The Russian President Vladimir Putin has urged a radical review of Russia's laws on environmental protection.
He told his State Council of top advisers that 15% of Russian regions were on the brink of ecological disaster.
The worst affected are the industrial wastelands of the Urals and Siberia, with millions of Russians living in areas where levels of air pollution exceed international health norms.
For its part, the State Council has suggested President Putin should set up a single environmental watchdog and finalise Russia's position on the Kyoto Protocol on carbon dioxide emissions in time for the Moscow climate conference to be held in September.
The agreement cannot come into force until Russia, responsible for 17% of the world's carbon dioxide emissions, ratifies the deal.
Russian environmentalists have been accusing the government of sitting on its hands, pandering to business interests.

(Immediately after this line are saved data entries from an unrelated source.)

Values estimated by a neural network.

AlAs/Al0.125Ga0.875As0.1875Sb0.8125 on GaAs(001) by ML-HSE06+SOC (remark: this method failed a lab check) -> CBM of Al0.125Ga0.875As0.1875Sb0.8125 relative to AlAs 0.14 eV
junction between GaN and In0.0625Al0.625Ga0.3125N, strained to AlN (0001) by ML-HSE06+SOC (remark: this method failed a lab check) -> CBM of In0.0625Al0.625Ga0.3125N relative to GaN 0.49 eV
ML-DFT-r2SCAN predicts that amorphous ZrO2 with a crystalline Cr3Nb metal gate, with 7 interfacial O atoms per nm² (remark: a learned potential made the glass) has an unrelaxed work of separation of 2.9 J/m².

ML-r2SCAN+rVV10 predicts that Na(110) in contact with TiO2(110) (brookite structure) (remark: this method failed a lab check) has an interfacial cleavage energy of 1.4 J/m².

ML-DFT-r2SCAN gives neutral V(N) in monoclinic La5NbN6 [C2/m] (μ_N at the N-rich limit) an energy of formation of 3.0 eV.

ML-r2SCAN+rVV10 gives melt-quenched amorphous Al77H23 (at.%, 2.136 g/cm3) (remark: a learned potential made the glass) a Young's modulus of 89 GPa.

ML-r2SCAN+rVV10 predicts that triclinic Ag2AlSbSe4 [P1] has a G of 11 GPa.

ML-DFT-r2SCAN predicts that amorphous In41Zn39Zr20 oxide (remark: a learned potential made the glass) has a static k value of 17.

ML-DFT-r2SCAN predicts that orthorhombic Li3NbO4 (lithium orthoniobate) [Pnma] (temperature: 300 K) has a lattice thermal conductivity κ_pure of isotopically pure material of 8 W/mK.

ML-DFT-r2SCAN predicts that Sm2Cu2Tl [P4/mbm] has a G of 28 GPa.

ML-r2SCAN+rVV10 predicts that triclinic MnGa4FeS8 [P-1] has a bulk modulus B of 49 GPa.

ML-DFT-r2SCAN predicts that rhombohedral K2LiIrH6 [R-3m] has a bulk modulus B of 25 GPa.

ML-DFT-HSE06 gives Tb(Mg) in tetragonal MgGa2GeP4 [I-4] (remark: further charges may be stable; 4f levels left out) an E(+1/0) - E_VBM of 2.0 eV.

ML-DFT-r2SCAN predicts that amorphous SiO2/HfO2 with an oxide layer of 75% Ca and 25% Tl (remark: a learned potential made the glass; this method failed a lab check; the HfO2 is largely crystalline) has a ΔV_T of -0.97 V.

ML-DFT-r2SCAN gives monoclinic PbYAgS3 [C2/m] an electronic dielectric constant of 8.

an ML model of a learned potential gives amorphous Ge22Ga12Sb7Se38S21 a mass density of 4.3 g/cm³.

ML-r2SCAN with HSE06's shift predicts that melt-quenched amorphous Sn31Ge15Se54 (at.%) (remark: a learned potential made the glass; this method failed a lab check) has an estimated band gap energy by the Tauc method of 1.0 eV.

ML-DFT-r2SCAN predicts that the (411) face of cubic Zn (zinc) [Im-3m] has a work function φ of 4.2 eV.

According to ML-DD-RSH-CAM, Sn on In's site in In2AlN3 (space group Cmc21) (remark: further charges may be stable) has a transition level above valence band (+1/0) of 2.30 eV. According to ML-RPBE, PtAg8 (0001) (space group P-3m1, trigonal) has an adsorption energy of OH by RPBE of 0.82 eV. According to ML-r²SCAN, YMoN3 (10-10) (space group R3c, rhombohedral) has a surface energy of 1.40 J/m². At the ML-r2SCAN+rVV10 level, amorphous Cu66Nb34 oxynitride with 5% N (remark: a learned potential made the glass) shows a Young's modulus of 73 GPa. At the ML-r²SCAN level, Ti2Th3Mo4 (space group I4/mmm, tetragonal) shows a shear modulus of 30.2 GPa. According to ML-r²SCAN, Mg2Ni6Sb2P2Pd3 (space group P6_3/mmc, hexagonal) has a plasma frequency of 3.65 eV. At the ML-r²SCAN level, a-SiO2/a-HfO2 (oxide layer: 75% Cs + 25% Mg) (remark: a learned potential made the glass; this method failed a lab check; the HfO2 is largely crystalline) shows a threshold shift of -1.871 V. At the ML-r²SCAN level, Si–Al–Y–O glass (17.2 at.% Si, 12.1 at.% Al, 7.3 at.% Y and 63.4 at.% O) (remark: a learned potential made the glass) shows an estimated gap with tail states of 4.60 eV. At the ML-HSE level, HfAu2F12 (space group C2, monoclinic) shows an electronic permittivity of 2.76. According to ML-r2SCAN+rVV10 with HSE06 band edges, Te on P's site in Ba3SnP3 (space group P21/c) (in the growth that favours it most) (remark: further charges may be stable) has a formation energy with Fermi level in mid gap of 1.26 eV. At the ML-r²SCAN level, CuNb2Xe5F22 (space group Fmmm) shows an electron effective mass of 15.5 electron masses. According to ML-r²SCAN, the (100) surface of Nb5Si4 (space group Pnma) has a work function of 4.06 eV. At the ML-HSE level, BaSrCaIn6O12 (space group P-6, hexagonal) shows an estimated band gap of 3.55 eV. At the ML-r²SCAN level, ZrTaMo4 (10-12) (space group P6/mmm, hexagonal) shows a surface energy of 2.91 J/m². According to ML-DD-RSH-CAM, Zn on Ti's site in PbTiO3 (space group P4mm) (remark: further charges may be stable) has a transition level above valence band (+1/0) of 0.22 eV. At the ML-r²SCAN level, a neutral vacancy on the O sublattice (VO) in BiCu3O4 (space group Pm-3n, cubic) (oxygen-rich environment) shows a formation energy of 2.30 eV.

ML estimates for materials that may not exist (not calculations).

When orthorhombic MnO₅Sr₄ [Fmm2] is calculated with ML-r2SCAN+U (remark: without LO-TO splitting), the highest-frequency Γ mode without LO–TO splitting is 475 cm-1.
When the monoclinic CrNpOS₂(001) surface [C2/m] is calculated with ML-DFT-r2SCAN, the E_surf is 0.80 J/m².
We ran ML-DFT-r2SCAN on the tetragonal CrNi₉V₂(110) surface [P4/mmm] and found that its E_surf is 2.66 J/m².
When hexagonal AsC₂ScZr₂ [P6₃/mmc] is calculated with ML-DFT-r2SCAN, the modulus of rigidity is 102 GPa.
Values estimated by a neural network for materials that may not exist (not calculations).

Calculations on a PdSb contact to ZnO (0001) with ML-r²SCAN with HSE06 band edges (remark: this method failed a lab check) yield an electron barrier of -0.3 eV.

Calculations on a Zr3Au contact to H-terminated diamond (100) with ML-r²SCAN with HSE06 band edges (remark: this method failed a lab check) yield an electron barrier of 4.4 eV.

Calculations on an YRh5 contact to SiGe (100) with ML-r²SCAN with HSE06 band edges (remark: this method failed a lab check) yield an electron barrier of 0.7 eV.

With ML-r²SCAN with HSE06 band edges, we obtain for YAu on diamond(001) (remark: this method failed a lab check) an electron barrier of 4.5 eV.

Calculations on a NbNi3 contact to ZnO (000-1) with ML-r²SCAN with HSE06 band edges (remark: this method failed a lab check) yield an electron barrier of 0.2 eV.

With ML-r²SCAN with HSE06 band edges, we obtain for ScRh3 on c-BN(110) (remark: this method failed a lab check) an electron barrier of 3.0 eV.

Calculations on Hf5Ge3 on GaN(000-1) with ML-r²SCAN with HSE06 band edges (remark: this method failed a lab check) yield an electron barrier of 0.9 eV.

With ML-r²SCAN with HSE06 band edges, we obtain for a Nb3Ge contact to β-Ga2O3 (100) (remark: this method failed a lab check) an electron barrier of 0.3 eV.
ML estimates for materials that may not exist (not calculations)

AlTi₃ (C2/m)
functional: ML-DFT-LDA
Young's modulus: 160 GPa

BeF₂ (Ia3̄d)
functional: ML-r²SCAN
predicted least direct gap: 8.42 eV

MoMnF₆ (C2/m)
functional: ML-r2SCAN+U
distance to the next conduction band of its spin: 1.68 eV

WZn₂Tb₅LiS₈ (Imma)
functional: ML-r²SCAN
vibrational free energy (1000 K): -380 meV/atom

Estimates from a network trained on simulations for real and hypothetical materials:

cubic Zn27SeS26 in F-43m / ML-HSEsol / predicted Eg 3.19 eV
monoclinic Rb4AsCl3 in P21 / ML-HSE06 hybrid DFT / predicted Eg 1.41 eV
orthorhombic CuGaO(AsO4) in Pnma / ML-HSE06 hybrid DFT / predicted Eg 4.01 eV
orthorhombic AgInSnSe4 in Imma / ML-HSE06 hybrid DFT / predicted Eg 0.47 eV
triclinic KH3As4O12 in P1 / ML-HSE06 hybrid DFT / predicted Eg 5.05 eV
tetragonal PdGa2Se4 in I4/m / ML-HSE06 hybrid DFT / predicted Eg 1.93 eV
monoclinic Si12Br8F2N2 in P21/c / ML-HSE06 hybrid DFT / predicted Eg 1.69 eV
orthorhombic RbH2I in Pmmn / ML-HSE06 hybrid DFT / predicted Eg 5.59 eV
rhombohedral Li6TaS3SeI3 in R3 / ML-HSE06 hybrid DFT / predicted Eg 3.70 eV
triclinic Na4Ga3Ti3O12I in P1 / ML-HSE06 hybrid DFT / predicted Eg 4.81 eV
monoclinic Pd2BAs7F24 in Pm / ML-HSE06+D3 / predicted Eg 3.19 eV
α-La(IO3)3 / ML-HSE06 hybrid DFT / predicted Eg 4.88 eV
tetragonal ThBa8Sn4Hf3P16 in I-4 / ML-evGW0 / predicted Eg 1.81 eV
triclinic CoGaF6 in P-1 / ML-HSE06 hybrid DFT / predicted Eg 4.01 eV
triclinic Ag2W2O7 in P-1 / ML-HSE06 hybrid DFT / predicted Eg 2.97 eV
monoclinic BaGe(PO4)2 in C2/m / ML-HSE06 hybrid DFT / predicted Eg 6.60 eV
monoclinic Cs3HS2O8 in C2/m / ML-HSE06 hybrid DFT / predicted Eg 7.20 eV
rhombohedral NaNbSe2 in R-3m / ML-HSE06 hybrid DFT / predicted Eg 0.20 eV
tetragonal MgMn3Rh4S16 in I-4m2 / ML-HSE06 hybrid DFT / predicted Eg 0.00 eV
trigonal BiTeAt in P3m1 / ML-HSE06 hybrid DFT / predicted Eg 1.33 eV
CaSO4 in Pbcn / ML-HSE06 hybrid DFT / predicted Eg 7.85 eV
monoclinic BeSnHg7Se10 in P21/c / ML-evGW0 / predicted Eg 0.73 eV
tetragonal RbIn4Br5 in I4/m / ML-HSE06 hybrid DFT / predicted Eg 2.23 eV
LaYO2Se in P-3 / ML-HSE06 hybrid DFT / predicted Eg 3.48 eV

Machine-learning estimates for materials that may not exist (not simulated directly).

With ML-r2SCAN+rVV10, we obtain for Sr3SnO (110) with a BP (110) overlayer, fit 3 (remark: this method failed a lab check) a work of separation of 1.07 J/m².
Calculations on RbH (110) with a Nb2AlC (0001) overlayer, fit 2 with ML-r2SCAN+rVV10 (remark: this method failed a lab check) yield a work of separation of 1.35 J/m².
Calculations on RbDyS2 (0001) with a Nb6C5 (110) overlayer, fit 2 with ML-r2SCAN+rVV10 (remark: this method failed a lab check) yield a work of separation of 0.31 J/m².
With ML-r2SCAN+rVV10, we obtain for MgBe2N2 (0001) with a LuNiSb (110) overlayer (remark: this method failed a lab check) a work of separation of 0.86 J/m².
With ML-r2SCAN+rVV10, we obtain for Cu (111) with a Cu (100) overlayer (remark: this method failed a lab check) a work of separation of 3.51 J/m².
Calculations on MoSe2 (0001) with a Li2O (111) overlayer with ML-r2SCAN+rVV10 (remark: this method failed a lab check) yield a work of separation of 0.33 J/m².
Calculations on Im-3m Cs(100) on Pm-3n V3Si(110) with ML-r2SCAN+rVV10 (remark: this method failed a lab check) yield a work of separation of 1.00 J/m².
Calculations on HoHg (100) with a Sc2O3 (100) overlayer with ML-r2SCAN+rVV10 (remark: this method failed a lab check) yield a work of separation of 2.57 J/m².
With ML-r2SCAN+rVV10, we obtain for InAs (110) with a Mo2B (001) overlayer (remark: this method failed a lab check) a work of separation of 2.70 J/m².
Calculations on GaSb (100) with a WSi2 (001) overlayer with ML-r2SCAN+rVV10 (remark: this method failed a lab check) yield a work of separation of 1.85 J/m².
Calculations on Pmc21 ScAlN2(110) [wurtzite (10-10)] on C2/m AlNbO4(001) with ML-r2SCAN+rVV10 (remark: this method failed a lab check) yield a work of separation of 1.58 J/m².
With ML-r2SCAN+rVV10, we obtain for Pnma NiGe(101) on Cmcm TaB(010) (remark: this method failed a lab check) a work of separation of 4.66 J/m².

President Putin's own adviser on economic development has poured scorn on the calls to speed up the ratification of the protocol.
Andrei Illarionov told the Russian press on Wednesday that Russia could ill afford the expense it is required to go to by the deal, citing the US withdrawal from the Kyoto Protocol as a powerful reminder of the costs involved.
He said there was a need for additional research and a national debate before Russia ratifies the Kyoto Protocol.